Work to be completed: Start at the line in the entries below that contains "Al 2.509 4.561 22.905", stop at the line that contains "In WAl5, one", and output exactly the lines in that span, both ends included.
[[ Record set open ]]
Al 5.502 2.427 17.109
O 1.632 7.95 17.131
O 5.298 0.756 17.236
O 7.246 2.87 17.345
Al 7.621 4.669 17.389
O 0.739 5.542 17.351
O 7.34 7.214 17.532
Al 8.502 1.673 17.58
O 10.356 9.72 17.624
O 8.021 10.992 17.633
O 2.499 1.55 17.747
Al 2.552 3.391 17.781
Al 5.586 7.651 17.836
O 3.197 5.188 17.885
O 9.619 4.398 17.973
O 5.524 9.374 18.025
O 2.965 10.084 18.203
O 4.419 3.177 18.389
Al 4.898 4.991 18.453
Al 2.118 8.671 18.686
Al 6.882 10.26 18.724
O 1.185 3.551 18.944
Al 0.183 5.049 19.037
O 9.122 2.076 19.147
O 7.629 5.143 19.104
O 5.31 6.592 19.185
Al 10.696 10.393 19.241
Al 2.688 0.517 19.259
Al 8.004 6.996 19.31
O 9.723 6.912 19.521
O 7.645 8.876 19.541
O 0.858 0.651 19.551
Al 8.843 3.861 19.62
O 0.683 9.004 19.673
O 3.066 7.931 19.943
O 1.125 6.273 19.962
O 6.703 0.453 20.101
Al 1.008 2.321 20.205
O 2.762 2.006 20.287
O 5.367 4.44 20.268
Al 3.989 3.221 20.398
O 9.454 10.797 20.399
Al 0.012 7.574 20.46
O 3.779 10.656 20.548
Al 8.271 1.295 20.552
O 10.301 4.242 20.559
Al 2.695 6.321 20.787
O 7.871 3.068 20.909
Al 5.714 6.096 20.998
O 7.258 6.986 21.033
O 2.992 4.541 21.128
Al 7.242 8.727 21.247
Al 3.975 8.902 21.152
Al 5.284 0.32 21.268
O 5.077 2.255 21.436
O 5.658 9.388 21.561
Al 6.395 3.497 21.666
O 4.318 6.976 21.729
O 0.481 2.409 21.915
Al 9.552 10.633 22.145
O 0.087 8.101 22.175
O 8.478 1.011 22.329
Al 10.38 3.865 22.355
O 6.371 5.104 22.438
O 1.938 6.347 22.436
O 8.401 9.311 22.452
O 9.442 5.54 22.729
O 3.109 8.967 22.792
Al 2.509 4.561 22.905
O 0.089 10.959 22.903
O 5.164 0.397 23.048
O 2.821 2.794 23.239
Al 1.344 1.538 23.286
O 6.628 2.725 23.323
Al 7.775 5.737 23.328

Relaxed structures: WAl5

In WAl5, one W atom in 6 was replaced by Nb, Mo or Ta. All runs used one cell of 36 atoms, in which the atoms and the lattice relaxed.

Nb substituting for W in WAl5 (P6322), 1 in 6, relaxed in r2SCAN:
{"group": "P321", "cell": {"a": 8.456, "c": 8.864}, "sites": [["Al", "1b", 0, 0, 0.5], ["Al", "2d", "1/3", "2/3", 0.5017], ["Al", "3e", 0, 0.3356, 0], ["Al", "3e", 0, 0.665, 0], ["Al", "3f", 0, 0.3335, 0.5], ["Al", "6g", 0.1092, 0.8863, 0.2515], ["Al", "6g", 0.1128, 0.5578, 0.2512], ["Al", "6g", 0.2201, 0.7769, 0.7513], ["Nb", "1a", 0, 0, 0], ["W", "2d", "1/3", "2/3", 0.0003], ["W", "3f", 0, 0.6661, 0.5]]}

Nb substituting for W in WAl5 (P6322), 1 in 6, relaxed in PBEsol:
{"group": "P321", "cell": {"a": 8.466, "c": 8.86}, "sites": [["Al", "1a", 0, 0, 0], ["Al", "2d", "1/3", "2/3", 0.0016], ["Al", "3e", 0, 0.3334, 0], ["Al", "3f", 0, 0.3354, 0.5], ["Al", "3f", 0, 0.6651, 0.5], ["Al", "6g", 0.1085, 0.886, 0.7514], ["Al", "6g", 0.1131, 0.5584, 0.7511], ["Al", "6g", 0.22, 0.7762, 0.2511], ["Nb", "1b", 0, 0, 0.5], ["W", "2d", "1/3", "2/3", 0.5002], ["W", "3e", 0, 0.6661, 0]]}

Nb substituting for W in WAl5 (P6322), 1 in 6, relaxed in HSE06:
{"group": "P321", "cell": {"a": 8.474, "c": 8.861}, "sites": [["Al", "1b", 0, 0, 0.5], ["Al", "2d", "1/3", "2/3", 0.5017], ["Al", "3e", 0, 0.3355, 0], ["Al", "3e", 0, 0.6652, 0], ["Al", "3f", 0, 0.3334, 0.5], ["Al", "6g", 0.1082, 0.8859, 0.2514], ["Al", "6g", 0.1132, 0.5584, 0.2511], ["Al", "6g", 0.2199, 0.7763, 0.7513], ["Nb", "1a", 0, 0, 0], ["W", "2d", "1/3", "2/3", 0.0002], ["W", "3f", 0, 0.666, 0.5]]}

Mo substituting for W in WAl5 (P6322), 1 in 6, relaxed in r2SCAN:
{"group": "P321", "cell": {"a": 8.437, "c": 8.826}, "sites": [["Al", "1a", 0, 0, 0], ["Al", "2d", "1/3", "2/3", 0.9998], ["Al", "3e", 0, 0.6668, 0], ["Al", "3f", 0, 0.3337, 0.5], ["Al", "3f", 0, 0.6666, 0.5], ["Al", "6g", 0.1083, 0.2208, 0.2502], ["Al", "6g", 0.1125, 0.5543, 0.2499], ["Al", "6g", 0.2206, 0.4454, 0.7498], ["Mo", "1b", 0, 0, 0.5], ["W", "2d", "1/3", "2/3", 0.4999], ["W", "3e", 0, 0.3337, 0]]}

Mo substituting for W in WAl5 (P6322), 1 in 6, relaxed in PBEsol:
{"group": "P321", "cell": {"a": 8.447, "c": 8.824}, "sites": [["Al", "1a", 0, 0, 0], ["Al", "2d", "1/3", "2/3", 0.9998], ["Al", "3e", 0, 0.6668, 0], ["Al", "3f", 0, 0.3337, 0.5], ["Al", "3f", 0, 0.6667, 0.5], ["Al", "6g", 0.1078, 0.2204, 0.2503], ["Al", "6g", 0.1127, 0.554, 0.2499], ["Al", "6g", 0.2203, 0.4457, 0.7498], ["Mo", "1b", 0, 0, 0.5], ["W", "2d", "1/3", "2/3", 0.5], ["W", "3e", 0, 0.3337, 0]]}

Mo substituting for W in WAl5 (P6322), 1 in 6, relaxed in HSE06:
{"group": "P321", "cell": {"a": 8.455, "c": 8.82}, "sites": [["Al", "1b", 0, 0, 0.5], ["Al", "2d", "1/3", "2/3", 0.5002], ["Al", "3e", 0, 0.3332, 0], ["Al", "3e", 0, 0.6664, 0], ["Al", "3f", 0, 0.3332, 0.5], ["Al", "6g", 0.1076, 0.8873, 0.2497], ["Al", "6g", 0.1128, 0.5589, 0.25], ["Al", "6g", 0.2203, 0.7745, 0.7502], ["Mo", "1a", 0, 0, 0], ["W", "2d", "1/3", "2/3", 0], ["W", "3f", 0, 0.6663, 0.5]]}

Ta substituting for W in WAl5 (P6322), 1 in 6, relaxed in r2SCAN:
{"group": "P321", "cell": {"a": 8.453, "c": 8.862}, "sites": [["Al", "1a", 0, 0, 0], ["Al", "2d", "1/3", "2/3", 0.9985], ["Al", "3e", 0, 0.6666, 0], ["Al", "3f", 0, 0.3346, 0.5], ["Al", "3f", 0, 0.6646, 0.5], ["Al", "6g", 0.1091, 0.2228, 0.2486], ["Al", "6g", 0.1128, 0.555, 0.249], ["Al", "6g", 0.2203, 0.4435, 0.7489], ["Ta", "1b", 0, 0, 0.5], ["W", "2d", "1/3", "2/3", 0.4997], ["W", "3e", 0, 0.3337, 0]]}

Ta substituting for W in WAl5 (P6322), 1 in 6, relaxed in PBEsol:
{"group": "P321", "cell": {"a": 8.464, "c": 8.86}, "sites": [["Al", "1a", 0, 0, 0], ["Al", "2d", "1/3", "2/3", 0.9986], ["Al", "3e", 0, 0.6666, 0], ["Al", "3f", 0, 0.3345, 0.5], ["Al", "3f", 0, 0.6647, 0.5], ["Al", "6g", 0.1084, 0.2224, 0.2486], ["Al", "6g", 0.1131, 0.5547, 0.249], ["Al", "6g", 0.2202, 0.444, 0.749], ["Ta", "1b", 0, 0, 0.5], ["W", "2d", "1/3", "2/3", 0.4998], ["W", "3e", 0, 0.3338, 0]]}

Ta substituting for W in WAl5 (P6322), 1 in 6, relaxed in HSE06:
{"group": "P321", "cell": {"a": 8.473, "c": 8.861}, "sites": [["Al", "1a", 0, 0, 0], ["Al", "2d", "1/3", "2/3", 0.9985], ["Al", "3e", 0, 0.6666, 0], ["Al", "3f", 0, 0.3345, 0.5], ["Al", "3f", 0, 0.6645, 0.5], ["Al", "6g", 0.1082, 0.2225, 0.2485], ["Al", "6g", 0.1132, 0.5548, 0.2489], ["Al", "6g", 0.22, 0.4438, 0.7489], ["Ta", "1b", 0, 0, 0.5], ["W", "2d", "1/3", "2/3", 0.4998], ["W", "3e", 0, 0.3339, 0]]}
[[ Record set closed ]]
Task output:
Al 2.509 4.561 22.905
O 0.089 10.959 22.903
O 5.164 0.397 23.048
O 2.821 2.794 23.239
Al 1.344 1.538 23.286
O 6.628 2.725 23.323
Al 7.775 5.737 23.328

Relaxed structures: WAl5

In WAl5, one W atom in 6 was replaced by Nb, Mo or Ta. All runs used one cell of 36 atoms, in which the atoms and the lattice relaxed.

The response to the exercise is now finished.